Descriptive statistics and 95% confidence intervals for quality measures, presented in Supplementary Material (Table 3A), show that participants did a good option generation job in each decision problem. Clear individual differences in mean and max quality variables, as seen in range and variability data, justify an individual-differences analysis.

Table 3 shows Pearson's bivariate correlations between fluency/diversity and quality measures. Considering that the mean quality scores include also the rating of the best option generated, in the case of mean quality we report partial correlations after controlling for max quality, in order to disentangle the specific effects of fluency/diversity on mean quality and their consequences for choice.

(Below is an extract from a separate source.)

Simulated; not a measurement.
{"formula": "La3YTi4O14", "space_group": "R-3m", "property": "relaxed structure and formation energy", "method": {"name": "r²SCAN", "program": "dft", "known_error": "On oxides and halides in our tests, it missed measured formation enthalpies by 0.07 eV per atom and volumes by 1% on average. Its competing phases and elements may have used any of our builds. Put on one zero, their energies agreed within 0.13 meV per atom in nine of ten, but about one magnetic run in fifty ended in another state."}, "notes": ["A learned potential took the relaxation's first steps, and DFT finished it. No distortion of lower symmetry was looked for, except any that an order of spins or orbitals brings, so the crystal may be unstable against one.", "The hull is built from a list of measured and predicted phases of these elements, in the same method. Most of those were relaxed by a learned potential and then loosely by DFT, which in a few left the potential's cell as it was.", "In our tests the cohesive energies of 22 transition metals missed by 0.4 eV per atom on average, and a compound carries its elements' errors in proportion.", "A label such as Ti1 counts that element's sites, in the structure's order.", "Our list of phases has no other structure of this formula, so none was compared.", "The relaxed crystal is itself among the listed phases, one from the Materials Project.", "In a wide-gap oxide of Ti, V, Nb, Ta, Mo or W, the gap in r²SCAN is typically 0 to 15% below the measured edge of absorption, by our tests."], "structure": {"cell": {"a": 7.314, "c": 17.926}, "sites": [["La", "9d", 0.5, 0, 0.5], ["Y", "3a", 0, 0, 0], ["Ti", "3b", 0, 0, 0.5], ["Ti", "9e", 0.5, 0, 0], ["O", "6c", 0, 0, 0.1188], ["O", "18h", 0.1321, 0.8679, 0.441], ["O", "18h", 0.134, 0.866, 0.6902]], "relaxed_in": "r²SCAN", "before_relaxation": {"source": "a calculated one from the Materials Project", "space_group": "R-3m", "cell": {"a": 7.374, "c": 18.024}, "sites": [["La", "9d", 0.5, 0, 0.5], ["Y", "3a", 0, 0, 0], ["Ti", "3b", 0, 0, 0.5], ["Ti", "9e", 0.5, 0, 0], ["O", "6c", 0, 0, 0.1199], ["O", "18h", 0.1326, 0.8674, 0.4412], ["O", "18h", 0.1342, 0.8658, 0.6908]]}}, "values": {"formation_energy_eV_per_atom": -3.593, "energy_above_hull_meV_per_atom": 50, "cohesive_energy_eV_per_atom": 6.98, "band_gap_eV": 3.3, "gap_is_direct": true, "least_direct_gap_eV": 3.3, "density_g_per_cm3": 5.53, "volume_Å3_per_atom": 12.58, "magnetic_order": "none", "dimensions_of_bonding": 3, "is_polar": false, "nearest_neighbours_Å": {"Ti–O": 1.98, "Y–O": 2.13, "La–O": 2.28}, "neighbours": {"La": "8 O (2 at 2.28, 4 at 2.59 and 2 at 2.60 Å, the nearest two 180° apart)", "Y": "8 O (2 at 2.13 and 6 at 2.56 Å, the nearest two 180° apart)", "Ti1 and Ti2": "6 O at 1.98 Å [TiO₆ octahedron, angles 84 to 96°]", "O1": "1 Y at 2.13 Å and 3 La at 2.28 Å", "O2": "2 Ti at 1.98 Å (135° apart) and 2 La at 2.59 Å", "O3": "2 Ti at 1.98 Å (134° apart), 1 Y at 2.56 Å and 1 La at 2.60 Å"}, "shortest_distances_of_other_pairs_Å": {"La–La": 3.66, "La–Ti": 3.66, "Y–Ti": 3.66, "Ti–Ti": 3.66, "La–Y": 3.66}, "lowest_mixture_of_other_formulas": [{"formula": "La2Ti2O7", "space_group": "P2_1", "share_of_atoms": 0.75, "formation_energy_eV_per_atom": -3.639, "structure_is_from": "the Materials Project"}, {"formula": "Y2Ti2O7", "space_group": "P2_1", "share_of_atoms": 0.25, "formation_energy_eV_per_atom": -3.655, "structure_is_by_analogy": true}], "energy_above_that_mixture_meV_per_atom": 50}, "notes_on_the_results": {"notes": ["Through its 8 O, La shares edges with 4 La, 2 Y and 6 Ti. Through its 8 O, Y shares edges with 6 La and 6 Ti. Through its 6 O, Ti1 shares edges with 6 La, and corners with 6 Ti (Ti–O–Ti 135°). Through its 6 O, Ti2 shares edges with 4 La and 2 Y, and corners with 6 Ti (Ti–O–Ti 134 to 135°).", "The formation energy is relative to double hcp La, hcp Y (ferromagnetic in r²SCAN, unlike the real metal; the moments lower that metal by about 40 meV per Y atom), ω-Ti (lower in r²SCAN than its usual form) and O₂ molecules.", "The Y₂Ti₂O₇ in the mixture lies 9 meV per atom below a measured form, which is in space group Fd-3m (COD 4030878).", "No moments survive from a start with parallel spins.", "The band gap is direct, at Γ."]}, "run_times": {"relaxation_and_ground_state": ["The learned potential PET-MAD, first guess at the structure, which DFT may not use (22 atoms): 16 s on 4 vCPUs (AMD EPYC).", "r²SCAN single point, 2 runs (22 atoms): 11 s (5×5×5 k-mesh) and 12 s (50 k-points, spin-polarised) on 4 vCPUs.", "r²SCAN relaxation (22 atoms, 50 k-points, 4 steps): 16 s on 4 vCPUs (Intel Xeon 6975P-C).", "r²SCAN single point with band energies, 2 runs (22 atoms, 50 k-points): 13 s (bands at 8 k-points) and 34 s (bands at 32 k-points) on 4 vCPUs (AMD EPYC).", "Together these used 6.8 vCPU-minutes."]}}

The findings fully support the choice quality hypotheses (H4a and H4b) and they tell us that a better generation fosters better choices. A better choice quality seems to be related both to a higher mean quality of the generated option set (after controlling for max quality) and to the quality of the best option generated. There is also evidence compatible with a less is more effect (H3a) in the parking and fund raising problems and for the mean quality variable. On the other side, the analysis of max quality provides evidence compatible with a quantity breeds quality view (H3b) in the fund raising and energy saving problems (but not in the parking problem). To summarize, the overall picture of findings seems more compatible with a co-existence of effects hypothesis (H3c) than with the two other hypotheses (H3a and H3b), with negative correlations between fluency and quality apparent in the mean quality measures and positive correlations apparent in the max quality scores, even if some findings in the parking and energy saving problems are not consistent with H3c. Thus, an appropriate summary of the findings is that higher fluency and diversity had both positive and negative effects on generated option quality, with the positive effects seen mainly in the quality of the best generated option and the negative ones seen in the average quality of the other options generated in the set, but with these effects also being moderated by the problem.

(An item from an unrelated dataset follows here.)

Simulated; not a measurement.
{"property": "adsorption energy", "adsorbate": "tBuOH", "adsorbate_name": "tert-butanol", "adsorbate_formula": "C4H10O", "surface": "bare C54-TiSi₂(001)", "series": ["Adsorption of water and the alcohols, ROH, on bare C54-TiSi₂(001), changing the group R", "Adsorption of tBuOH on bare silicides and aluminides, changing the compound"], "definition": "The energy of the slab with one adsorbate, less those of the relaxed clean slab and the free adsorbate, so that a negative one means binding. It has no zero-point, thermal or spin–orbit term.", "method": "Plane-wave PAW DFT, with a dipole correction and Gaussian smearing of 0.2 eV, extrapolated to none. r²SCAN+rVV10 relaxed the slabs at a cutoff of 570 eV with a shifted 2×2 mesh, and their energies are single points with a Γ-centred 3×3 mesh. rev-vdW-DF2, vdW-DF2 and optB88-vdW each relaxed the lowest structure and its references again, with no search of its own (so a looser form may be lower in it) and with the slab scaled to its own lattice, at 510 eV (570 for vdW-DF2 and optB88-vdW). The free adsorbate is in a box, at Γ with 0.01 eV of smearing, relaxed from a conformer that the learned potential OrbMol chose. The DFT code's cutoffs are the middle of a smooth edge, and its single points have its search for lower electronic states. The slab's runs have no spin.", "slab": "The slab was cut from the bulk crystal, with 4 atomic layers. The lowest 2 are held at the bulk's places. Its cell has 32 Ti and 64 Si, and one adsorbate on one side, which is 0.64 per nm².", "search": "The learned potential PET-MAD with D3 and another learned potential proposed poses from 240 starts and 48 further moves. DFT took a few steps in 10 trials, and went on to relax 4. The search was for the whole molecule, and didn't look for its reactions, whose products may lie much lower. Starts were put in contact, so a barrier may lie between the gas and a structure here.", "known_errors": "This sort of face wasn't checked against measurements. On others r²SCAN+rVV10 mostly bound small adsorbates too strongly, with mean errors of 23% for atoms, radicals and CO on bare metals, 31% for other molecules there and 41% on bare conducting compounds. Against the RPA on its own structures, on Cu, Ru, Mo and TiN, r²SCAN+rVV10 bound molecules more strongly by 0.42 eV on average (44%, in 38 cases), and atoms and radicals by 0.45 eV (12%, in 17). rev-vdW-DF2 did so by 21% and 13%. In 70 random cases, two searches that were at least as thorough as this one differed by over 0.05 eV in five (by up to 1.2 eV, or about 50%), and in a sixth only one of them found a minimum with the molecule whole. So a lower structure is missed in a few per cent or more. In 25 cases, 1.3 to 2 times the area moved the energy by 0.02 eV on average (1%), and 0.19 at most. On ten metallic faces two more held layers moved CO's and O's energies by 0.06 eV on average (2%), and by 0.13 at most.", "notes": ["This four-layer slab takes a slight (2×1) distortion, which is calculated and not a measured one.", "The clean face also has a rearranged form, which lies about 1.1 eV below its first one in r²SCAN+rVV10, in a slab of 96 atoms. The energies here count from a higher, metastable form."], "adsorption_energy_eV": {"r²SCAN+rVV10": -1.28, "rev-vdW-DF2": -1.2, "vdW-DF2": null, "optB88-vdW": null}, "why_null": {"vdW-DF2": "The slab doesn't keep its form in that functional, where atoms of the clean one moved by up to 1.0 Å.", "optB88-vdW": "The slab doesn't keep its form in that functional, where atoms of the clean one moved by up to 1.2 Å."}, "agreement": "The 2 functionals agree on the sign. They span 0.08 eV, or 6% of r²SCAN+rVV10's value.", "log10_of_the_desorption_rate_per_s": {"about": "Only an estimate, which takes the binding energy for the barrier. Its prefactor of 1e16 per second is assumed, and could be off by two or three powers of ten. Each 0.1 eV of error in the energy is about another, and r²SCAN+rVV10 mostly binds too strongly, so the true rate is probably higher, and may lie outside the range. A reaction may come first.", "150 °C": {"r²SCAN+rVV10": 1, "range_over_the_functionals": [1, 2]}, "300 °C": {"r²SCAN+rVV10": 5, "range_over_the_functionals": [5, 5]}}, "in_r²SCAN+rVV10": {"geometry": {"about": "A bond here is a distance within 0.4 Å of the sum of two covalent radii, or 0.3 Å with H.", "binding": "Its O is bonded to 1 Ti of the surface.", "bonds_to_the_surface": {"adsorbate O (which had bonds to 1 C and 1 H) to surface Ti": {"ang": [2.15], "bond_index_ICOBI": [0.31]}}, "height_of_its_lowest_O_over_the_outermost_Si_and_Ti_ang": 2.25, "its_most_changed_bonds_free_and_adsorbed_ang": {"C–O": [[1.438, 1.474]]}, "angles_free_and_adsorbed_deg": {"at its bonded O": [[107.7], [109.0]]}, "largest_move_in_the_slab_but_for_H_ang": {"Ti": 0.14}, "shortest_distance_to_its_periodic_images_ang": 8.68}, "parts_of_the_energy_eV": {"straining_the_slab": 0.08, "straining_the_adsorbate": 0.05, "joining_the_two_in_those_shapes": -1.41}, "rVV10's_term_within_the_whole_eV": -0.33, "bader_charges_e": {"net_on_the_adsorbate's_atoms": -0.03, "at_its_closest_bonds_before_and_after": {"adsorbate O (which had bonds to 1 C and 1 H)": [-1.11, -1.19], "surface Ti": [1.23, 1.36]}}, "dipole_of_the_free_adsorbate_debye": 1.57, "work_function_clean_and_covered_eV": [3.84, 3.17], "d_band_centre_of_the_clean_site_from_the_fermi_level_eV": {"Ti": 0.97}, "other_relaxed_structures": [{"binding": "Its O is bonded to 1 Ti of the surface. Within the slab 3 Si–Si bonds opened and 4 Si–Si bonds formed.", "closest_bonds": ["adsorbate O (which had bonds to 1 C and 1 H) to surface Ti, 2.15 Å"], "energy_from_the_same_zero_eV": -1.28}], "structure": {"about": "In Å, from the slab's nearest atom, with z along the outward normal.", "cell_ang": [[12.547, 0.0, 0.0], [-1.763, 12.492, 0.0], [0.0, 0.0, 27.0]], "adsorbate": ["C -1.58 -1.06 3.33", "C -0.55 0.03 3.44", "C 0.52 -0.30 4.48", "C -1.18 1.39 3.70", "O 0.15 0.10 2.14", "H -2.10 -1.17 4.28", "H -1.11 -2.02 3.07", "H -2.31 -0.82 2.56", "H 0.99 -1.26 4.24", "H 1.29 0.47 4.51", "H 0.07 -0.37 5.47", "H -0.43 2.18 3.72", "H -1.90 1.63 2.91", "H -1.70 1.38 4.66", "H 0.94 0.65 2.23"], "nearest_atoms_of_the_slab": ["Ti 0.00 0.00 0.00", "Si 1.94 1.95 -0.06", "Si -2.70 0.71 -0.15", "Si 2.80 -0.43 -0.08", "Si -1.67 -2.36 -0.17", "Si -0.86 2.72 -0.05", "Ti -4.34 -1.64 -0.15", "Si 0.87 -2.46 -0.15", "Ti -3.59 3.14 -0.14", "Ti -0.75 -4.77 -0.14"]}}, "as_the_other_functionals_relaxed_it": {"rev-vdW-DF2": {"lattice_longer_by_percent": 0.6, "bond_from_its_O_to_Ti_ang": 2.16}}, "orbital_levels_from_the_vacuum_eV": {"about": "An empty level within 1.2 eV of the vacuum is left out.", "r²SCAN+rVV10": {"free_adsorbate": {"highest_filled": -6.47}}}, "runs_below": "They are those on the slab with its adsorbate, and any that ran out of memory. The references' had like inputs, and are left out with their warnings. The first steps were stopped after six on purpose, which the DFT code can call a failure.", "run_times": ["relaxations with a learned potential, and not DFT (111 atoms): 27 s on one shared H100.", "search for poses with the learned potential PET-MAD-S 1.6.0 and D3 (111 atoms): 975 s on 16 vCPUs (AMD EPYC).", "r²SCAN+rVV10 first steps from several poses in the DFT code, 3 runs (111 atoms): 1,109 to 1,389 s each on 8 vCPUs (Intel Xeon).", "r²SCAN+rVV10 relaxation, 4 runs (111 atoms): 164 to 870 s each on 8 vCPUs (AMD EPYC, Intel Xeon).", "r²SCAN+rVV10 single point, 4 runs (111 atoms): 431 to 696 s each on 16 vCPUs (AMD EPYC, Intel Xeon).", "rev-vdW-DF2 relaxation (111 atoms): 801 s on 8 vCPUs (AMD EPYC).", "rev-vdW-DF2 single point (111 atoms): 67 s on 16 vCPUs (AMD EPYC).", "vdW-DF2 relaxation (111 atoms): 1,947 s on 8 vCPUs (Intel Xeon).", "vdW-DF2 single point (111 atoms): 66 s on 16 vCPUs (AMD EPYC).", "optB88-vdW relaxation (111 atoms): 2,221 s on 8 vCPUs (Intel Xeon).", "optB88-vdW single point (111 atoms): 97 s on 16 vCPUs (Intel Xeon)."]}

Correlations between option generation fluency and choice quality were all non-significant (parking: r = −0.01; fund raising: r = 0.08; energy saving: r = 0.14), but Table 3 suggests the existence of indirect effects of fluency via mean quality or max quality. Thus, in order to shed further light on the network of relationships linking option generation fluency, generation quality, and quality of choice, we estimated these relationships via path analysis. In particular, starting from H3 and H4, we specified a path-analysis model and used it for further testing in each problem. The model includes the relation between fluency and mean option quality (less is more), the relation between fluency and max quality (quantity breeds quality), the two relations between the option generation quality measures and choice quality, and the structural relation between mean and max quality (Figure 1). The model was estimated in each decision problem by using the Sepath module of the Statistica 12 software (version 12, StatSoft Inc., Tulsa, OK), starting from correlation matrices and using the maximum likelihood method. Model fit is reported in Table 4.

Figure 1.

Figure 1

Path analysis model for each problem. Note: Two-tailed significance levels: ***p < 0.001; **p < 0.01; *p < 0.05. The standard error for each standardized path coefficient is reported in parentheses.

Table 4.

Fit for the path analysis model in the three decision problems.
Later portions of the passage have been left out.